This diary holds the early weeks of July 1926, when Hyde was still in London, then jumps to November 1926. The gap months are in the previous volume. Travels to Genoa from late November to mid-December; this trip appears to be centered primarily on cultural visits. Afterward he goes to Rome, where his visit is the usual mix of politics, geopolitics, economics, culture, etc.; describes at length a pontifical mass he attended (December 31, 1926). On December 26, he dines with Countess Matuschka, who appears several times in later entries; she is likely the Countess he marries in 1930.

1926-1927
Box: 21 Folder : 8-9 Diary, 1927 February-May (2 folders)

Scope and Contents

Account of trip to Rome continues to March; has glimpse of Mussolini on horseback and has a favorable impression.

1927
Box: 21 Folder : 10 Diary, "Voyage Londres" 1927 May-July

Scope and Contents

Travels to London in mid-May and is there throughout this diary.

1927
Box: 21 Folder : 11 Diary, 1927 August-December (with original binder)

Scope and Contents

London trip ends at start of diary, on August 2.

1927
Box: 22 Folder : 1 Diary, 1928 January-March
1928
Box: 22 Folder : 2 Diary, 1928 March-May

Scope and Contents

Traveled to Berlin with side trips to Potsdam, begining April 12. Saw a "speaking cinema," went to the theatre, visited cultural sites and museums, shopped for artwork. Among others saw Friedlander, Kahn, Breasted, Wiegand. Makes reference to Berlin being a "paradise" for Jews (page 358 of the diary).

1928
Box: 22 Folder : 3 Diary, 1928 June-August

Scope and Contents

Account of his trip to Berlin continues; leaves Berlin on June 25, stopping in Baden-Baden before arriving back at Versailles on July 16.

1928
Box: 22 Folder : 4 Diary, 1928 September-November
1928
Box: 22 Folder : 5 Diary, 1928 November-1929 January

Scope and Contents

Includes many clippings (one with a photograph) concerning Hyde's receipt of the Grand Croix of the Legion of Honor.

1928-1929
Box: 22 Folder : 6 Diary, 1929 January-February (with original binder)

Scope and Contents

Looked at past philosophical works, including Voltaire. Did not enjoy their works as a form of poetry, but understood this was contemporary writing for the 18th century.

1929
Box: 22 Folder : 7 Diary, 1929 March-April

Scope and Contents

Travels to the Riviera for March and into mid-April. Extensive clippings on the death of Ambassador Myron Herrick, a major presence in Hyde's diaries.

1929
Box: 22 Folder : 8 Diary, 1929 May-July
1929
Box: 22 Folder : 9 Diary, 1929 July-October

Scope and Contents

On September 28, Hyde spends the day with Countess Matuschka, who tells him of some of her experiences during the years of World War I. She appears in several entries around this time. The diary includes a copy of the program for Guitry's "Histoires de France" performed at the Theatre Pigalle.

1929
Box: 22 Folder : 10 Diary, 1929 November-December (1 of 2 folders)

Scope and Contents

In November, visits Wiesbaden, Mainz, Frankfurt, Cologne, and elsewhere in Germany (at least in part with Herbert Haseltine and Raymond Recouly); makes several observations about German-French relations in the Rhineland and military matters, as well as cultural visits. On the occasion of Clemenceau's death, Hyde records various personal and second hand recollections of the former prime minister.

## [Work task]
In the Hyde diary listing, why does the volume that begins in July 1926 lack the months before its jump to November 1926? Explain in one to three sentences.

## [Information supplied]
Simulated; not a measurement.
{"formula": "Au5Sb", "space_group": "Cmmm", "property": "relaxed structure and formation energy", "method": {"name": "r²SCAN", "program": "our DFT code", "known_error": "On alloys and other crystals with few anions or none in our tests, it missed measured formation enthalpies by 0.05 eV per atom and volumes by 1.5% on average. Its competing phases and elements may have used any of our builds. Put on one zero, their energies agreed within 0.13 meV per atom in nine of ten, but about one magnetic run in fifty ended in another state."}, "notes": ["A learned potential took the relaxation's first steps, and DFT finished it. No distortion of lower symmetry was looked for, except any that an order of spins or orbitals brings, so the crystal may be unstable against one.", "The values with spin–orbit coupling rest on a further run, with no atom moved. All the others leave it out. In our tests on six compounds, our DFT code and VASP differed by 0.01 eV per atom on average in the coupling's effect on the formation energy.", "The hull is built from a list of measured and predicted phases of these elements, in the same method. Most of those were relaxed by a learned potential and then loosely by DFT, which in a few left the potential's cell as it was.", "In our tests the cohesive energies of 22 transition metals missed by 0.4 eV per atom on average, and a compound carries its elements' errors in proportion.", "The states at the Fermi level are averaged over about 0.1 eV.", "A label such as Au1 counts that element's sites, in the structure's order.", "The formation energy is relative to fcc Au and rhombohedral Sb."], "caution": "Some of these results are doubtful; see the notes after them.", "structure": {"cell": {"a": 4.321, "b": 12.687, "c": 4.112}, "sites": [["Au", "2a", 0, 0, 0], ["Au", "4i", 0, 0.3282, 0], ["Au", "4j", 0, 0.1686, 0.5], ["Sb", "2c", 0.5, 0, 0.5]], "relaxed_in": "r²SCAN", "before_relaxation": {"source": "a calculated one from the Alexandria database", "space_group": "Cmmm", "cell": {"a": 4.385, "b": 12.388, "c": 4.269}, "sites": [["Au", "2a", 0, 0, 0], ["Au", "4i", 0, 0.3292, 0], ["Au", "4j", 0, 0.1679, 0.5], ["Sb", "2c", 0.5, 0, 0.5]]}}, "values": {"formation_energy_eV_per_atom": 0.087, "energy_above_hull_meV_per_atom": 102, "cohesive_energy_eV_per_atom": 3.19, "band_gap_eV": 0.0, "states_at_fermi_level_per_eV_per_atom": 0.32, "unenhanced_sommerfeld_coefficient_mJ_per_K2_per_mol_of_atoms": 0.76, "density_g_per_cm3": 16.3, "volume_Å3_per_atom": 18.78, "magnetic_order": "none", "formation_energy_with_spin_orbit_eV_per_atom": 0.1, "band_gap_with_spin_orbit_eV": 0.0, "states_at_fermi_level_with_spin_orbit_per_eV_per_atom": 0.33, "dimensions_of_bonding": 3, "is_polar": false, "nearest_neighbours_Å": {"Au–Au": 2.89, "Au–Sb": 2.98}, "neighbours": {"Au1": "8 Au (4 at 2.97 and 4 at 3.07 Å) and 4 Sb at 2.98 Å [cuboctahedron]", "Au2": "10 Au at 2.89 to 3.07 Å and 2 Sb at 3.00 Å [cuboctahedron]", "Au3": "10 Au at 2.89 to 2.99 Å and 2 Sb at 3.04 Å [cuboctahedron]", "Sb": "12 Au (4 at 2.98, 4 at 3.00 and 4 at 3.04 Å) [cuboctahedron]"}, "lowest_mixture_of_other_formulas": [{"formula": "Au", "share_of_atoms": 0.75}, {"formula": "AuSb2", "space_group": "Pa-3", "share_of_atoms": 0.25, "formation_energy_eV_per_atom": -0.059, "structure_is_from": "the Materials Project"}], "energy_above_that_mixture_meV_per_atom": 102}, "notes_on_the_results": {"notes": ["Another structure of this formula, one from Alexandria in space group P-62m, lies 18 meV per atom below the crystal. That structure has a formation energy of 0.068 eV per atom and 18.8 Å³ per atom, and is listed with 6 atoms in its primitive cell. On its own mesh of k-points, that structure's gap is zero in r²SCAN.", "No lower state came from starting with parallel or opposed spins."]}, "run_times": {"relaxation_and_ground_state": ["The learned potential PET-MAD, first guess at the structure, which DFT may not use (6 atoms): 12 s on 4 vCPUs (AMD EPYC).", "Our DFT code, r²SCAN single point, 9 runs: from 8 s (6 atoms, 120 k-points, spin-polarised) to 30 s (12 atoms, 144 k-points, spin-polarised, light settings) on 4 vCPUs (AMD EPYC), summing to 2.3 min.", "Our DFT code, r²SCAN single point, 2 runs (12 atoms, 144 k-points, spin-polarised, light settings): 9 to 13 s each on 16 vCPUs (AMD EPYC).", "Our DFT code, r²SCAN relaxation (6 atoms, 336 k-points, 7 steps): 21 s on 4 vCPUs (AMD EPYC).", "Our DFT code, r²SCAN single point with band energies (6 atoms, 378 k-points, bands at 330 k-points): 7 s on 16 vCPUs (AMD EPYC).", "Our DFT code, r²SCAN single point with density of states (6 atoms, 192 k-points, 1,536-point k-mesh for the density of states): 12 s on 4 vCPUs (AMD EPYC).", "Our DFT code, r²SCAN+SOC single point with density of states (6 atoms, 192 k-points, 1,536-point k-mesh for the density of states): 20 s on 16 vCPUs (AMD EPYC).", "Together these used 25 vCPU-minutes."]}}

## [Exercise answer]
The volume holds the early weeks of July 1926, when Hyde was still in London, and then jumps to November 1926. The months in the gap are missing from it because they are in the previous volume.